I have a hard time remembering which words are attested with a -ium gentivie plural, which words can take an accusative in -im etc, so I was looking for an online tool to help me.

The Olivetti dictionary does not seem to be very reliable based on this example: https://www.online-latin-dictionary.com/latin-dictionary-flexion.php?parola=vis

Is Wiktionary the best I can find?

  • I use the Scriba Latin Dictionary. It's an app.
    – user11898
    Feb 13, 2023 at 12:58
  • The imparisyllabic nouns make the genitive plural with "ium"(Dens, dentis/ Dentes, dentium) And the parisyllac nouns make the genitive plural with "um"(Canis, canis/Canes, canum)
    – user11898
    Feb 13, 2023 at 13:22
  • @ManuelCauãRebouças What about turris, turrium, nāvis, nāvium, etc?
    – Draconis
    Feb 13, 2023 at 16:30
  • Something called Exception?
    – user11898
    Feb 13, 2023 at 17:14
  • 5
    I don't think those are exception. See Allan and Greenough, especially 78 for more rules.
    – cmw
    Feb 13, 2023 at 17:44

1 Answer 1


Wiktionary is OK, although certainly not perfect (it makes use of templates to generate noun/adjective forms based on rules, so it's possible for them to be incorrect).
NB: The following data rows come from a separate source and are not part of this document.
First-principles data

monoclinic Nb6C5(021)/tetragonal Sn(110) was studied in r2SCAN+rVV10, where its separation work equals 2.07 J m-2, its d_min (film–substrate) equals 2.29 Å and its contact potential difference Φ(Nb6C5) − Φ(Sn) equals -1.11 eV.
Within r2SCAN+rVV10, Fd-3m YPt2(110) on Fm-3m Cu(110), fit 3 is found to have a separation work of 3.18 J m-2, a d_min (film–substrate) of 2.41 Å and a contact potential difference Φ(YPt2) − Φ(Cu) of -0.0931 eV.
P63/mmc C(0001) on Immm LiC(101) was studied in r2SCAN+rVV10 (remark: this method failed a lab check: work of separation), where its separation work equals 0.295 J m-2.
Within r2SCAN+rVV10, cubic ZnSe(110)/cubic RuSi(110) is found to have a separation work of 1.31 J m-2, a d_min (film–substrate) of 2.32 Å and an interfacial dipole shift of -0.371 eV.
Fm-3m Au(100) on R-3m AgScO2(01-12) was studied in r2SCAN+rVV10 (remark: this method failed a lab check: work of separation), where its separation work equals 1.10 J m-2.
Re(0001)/Ta-ended TaN(10−11) (tungsten carbide structure) was studied in r2SCAN+rVV10, where its ideal work of separation (W_sep) equals 4.60 J m-2, its work of adhesion Wad (at most 2γ_metal) equals 4.60 J m-2, its angle of contact equals 64.2 ° and its interfacial spacing d equals 2.35 Å.
hexagonal V2AlC(0001)/fcc Cu(100), coincidence cell 4 was studied in r2SCAN+rVV10, where its separation work equals 4.42 J m-2, its d_min (film–substrate) equals 2.47 Å and its contact potential difference Φ(V2AlC) − Φ(Cu) equals 0.247 eV.
zinc-blende ZnTe(100)/orthorhombic La4O4Se3(100) was studied in r2SCAN+rVV10, where its separation work equals 0.511 J m-2, its d_min (film–substrate) equals 1.97 Å and its interfacial dipole shift equals 1.38 eV.
Within r2SCAN+rVV10, orthorhombic YGe3(001)/trigonal TiSe2(0001) is found to have a separation work of 0.705 J m-2, a d_min (film–substrate) of 2.74 Å and a contact potential difference Φ(YGe3) − Φ(TiSe2) of -1.34 eV.
Within r2SCAN+rVV10, P4/nmm CaHI(001) on Fm-3m NaBr(100) is found to have a separation work of 0.262 J m-2, a d_min (film–substrate) of 3.20 Å and an interfacial dipole shift of -0.158 eV.
hexagonal Hf2S(0001)/tetragonal GeO2(100) was studied in r2SCAN+rVV10 (remark: this method failed a lab check: work of separation), where its separation work equals 5.59 J m-2.
Within r2SCAN+rVV10, Cu(001) on Ta-ended TaN(10−11) (tungsten carbide structure) is found to have an ideal work of separation (W_sep) of 3.65 J m-2, a work of adhesion Wad (at most 2γ_metal) of 3.65 J m-2, an angle of contact of 36.4 ° and an interfacial spacing d of 2.23 Å.
P63/mmc NiAs(10-10) on C2/m As2Te3(001) was studied in r2SCAN+rVV10 (remark: this method failed a lab check: work of separation), where its separation work equals 0.590 J m-2.
Within r2SCAN+rVV10, C2/m Ga2O3(100) on R-3m CuAlO2(01-12) is found to have a separation work of 1.38 J m-2, a d_min (film–substrate) of 1.91 Å and an interfacial dipole shift of -0.703 eV.
R-3c InF3(01-12) on P-3m1 CaZn2P2(10-11) was studied in r2SCAN+rVV10, where its separation work equals 0.837 J m-2, its d_min (film–substrate) equals 2.03 Å and its interfacial dipole shift equals 2.05 eV.
Within r2SCAN+rVV10, orthorhombic AlInN2(100) [wurtzite (11-20)]/cubic AlAs(110) is found to have a separation work of 1.57 J m-2, a d_min (film–substrate) of 1.86 Å and an interfacial dipole shift of -0.722 eV.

The accusative in -im is not that common. Allen and Greenough §75 gives a list (note: I think the claim there that -im would be expected to be the "regular case-ending" for i-stems is a bit uncertain), although it ends with "rarely in many other words".

Genitive plural -ium vs. -um is a real mess and I don't know of a really good way to look it up quickly. I think more than a handful of words might even not be attested at all in this form.